* **Provided text**:
===

Principal Component Analysis in 5 Steps

The Principal Component Analysis (PCA) is equivalent to fitting an n-dimensional ellipsoid to the data, where the eigenvectors of the covariance matrix of the data set are the axes of the ellipsoid. The eigenvalues represent the distribution of the variance among each of the eigenvectors. To understand the method, it is helpful to know something about matrix algebra, eigenvectors, and eigenvalues. Here is a n=2 dimensional example to perform a PCA without the use of the MATLAB function pca, but with the function of eig for the calculation of eigenvectors and eigenvalues.

Assume a data set that consists of measurements of p variables on n samples, stored in an n-by-p array. As an example we are creating a bivariate data set of two vectors, 30 data points each, with a strong linear correlation, overlain by normally distributed noise.

===

* **Instructions for the task**:
Decide whether each statement below agrees with the text on Principal Component Analysis. For each one, answer yes or no and quote the words of the text that settle it.
1. The axes of the ellipsoid are the eigenvalues of the covariance matrix.
2. The example makes use of the function eig.
3. Each of the two vectors in the example data set holds 50 data points.

* **Data segment**:
===

[-0.18, 6.27, 38.76], [-0.99, 10.69, 38.38], [-3.35, 2.74, 38.06], [-1.61, 4.68, 36.95], [-0.72, 8.31, 36.84], [0.12, 11.87, 36.11], [-2.39, 6.5, 33.68], [-1.59, 10.06, 32.95], [-3.38, 2.78, 32.9], [-1.59, 4.7, 31.72], [-1.31, 7.69, 31.42], [0.65, 9.95, 31.07], [-4.48, 4.15, 30.77], [-2.7, 6.1, 29.59], [0.89, 7.57, 29.5], [1.7, 11.12, 28.77], [-3.97, 7.3, 41.08], [-3.16, 10.84, 40.3], [-2.26, 14.47, 40.22], [-5.93, 7.67, 39.11], [-2.89, 8.46, 38.76], [-3.7, 12.88, 38.38], [-6.07, 4.93, 38.06], [-4.33, 6.86, 36.95], [-3.43, 10.49, 36.84], [-2.59, 14.05, 36.11], [-5.1, 8.69, 33.68], [-4.29, 12.26, 32.97], [-6.1, 4.97, 32.87], [-4.32, 6.91, 31.69], [-4.06, 9.89, 31.4], [-2.09, 12.13, 31.08], [-7.23, 6.36, 30.74], [-5.41, 8.3, 29.53], [-1.83, 9.74, 29.52], [-1.0, 13.24, 28.82], [-6.68, 9.48, 41.08], [-5.87, 13.03, 40.3], [-4.97, 16.65, 40.22], [-8.64, 9.85, 39.11], [-5.6, 10.64, 38.76], [-6.42, 15.06, 38.38], [-8.78, 7.11, 38.06], [-7.04, 9.05, 36.95], [-6.14, 12.68, 36.84], [-5.31, 16.24, 36.11], [-7.82, 10.88, 33.68], [-6.99, 14.45, 32.97], [-8.79, 7.17, 32.9], [-7.02, 9.1, 31.68], [-6.75, 12.07, 31.42], [-4.77, 14.33, 31.07], [-9.95, 8.58, 30.82], [-8.14, 10.51, 29.55], [-4.54, 11.96, 29.5], [-3.76, 15.54, 28.8], [1.45, 2.92, 41.08], [2.27, 6.47, 40.3], [3.17, 10.09, 40.22], [-0.5, 3.29, 39.11], [-8.31, 12.83, 38.76], [1.72, 8.51, 38.38], [-0.64, 0.55, 38.06], [1.1, 2.49, 36.95], [1.99, 6.12, 36.84], [2.83, 9.68, 36.11], [0.32, 4.32, 33.68], [1.14, 7.88, 32.95], [-0.69, 0.62, 32.92], [1.12, 2.54, 31.7], [1.4, 5.51, 31.41], [3.37, 7.77, 31.07], [-1.79, 1.99, 30.75], [0.01, 3.94, 29.56], [-7.23, 14.13, 29.55], [4.46, 8.98, 28.76]], "largest_force_eV_per_A": 0.052}, "notes_on_the_results": {"warnings": ["The joined cell has rearranged, moving an atom of O in La₂Si₂O₇ by 1.3 Å, and another search could end elsewhere.", "Alone, the slab of La₂Si₂O₇ has rearranged, moving an atom of La by 2.4 Å. Its bare levels are that slab's, and the work is measured against it."]}, "run_times": ["structure search with the learned potential PET-MAD and D3 (278 atoms): 760 s on 16 vCPUs (Intel Xeon).", "r²SCAN+rVV10 potentials and edges of a bulk crystal in our DFT code (44 atoms): 11 s on 16 vCPUs (AMD EPYC).", "HSE06 band edges of a bulk crystal in our DFT code (44 atoms): 19 s on 60 vCPUs (AMD EPYC).", "r²SCAN+rVV10 relaxation of a slab in our DFT code, 5 runs (80 to 278 atoms): 280 to 3,705 s each on 16 vCPUs (Intel Xeon).", "r²SCAN+rVV10 single point of a slab in our DFT code, 2 runs (278 atoms): 267 to 582 s each on 60 vCPUs (AMD EPYC, Intel Xeon).", "r²SCAN+rVV10 single point of a slab in our DFT code, 3 runs (80 to 198 atoms): 145 to 492 s each on 16 vCPUs (Intel Xeon)."]}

===

* **Answer for this exercise**:
1. No: "the eigenvectors of the covariance matrix of the data set are the axes of the ellipsoid"
2. Yes: "with the function of eig for the calculation of eigenvectors and eigenvalues"
3. No: "two vectors, 30 data points each"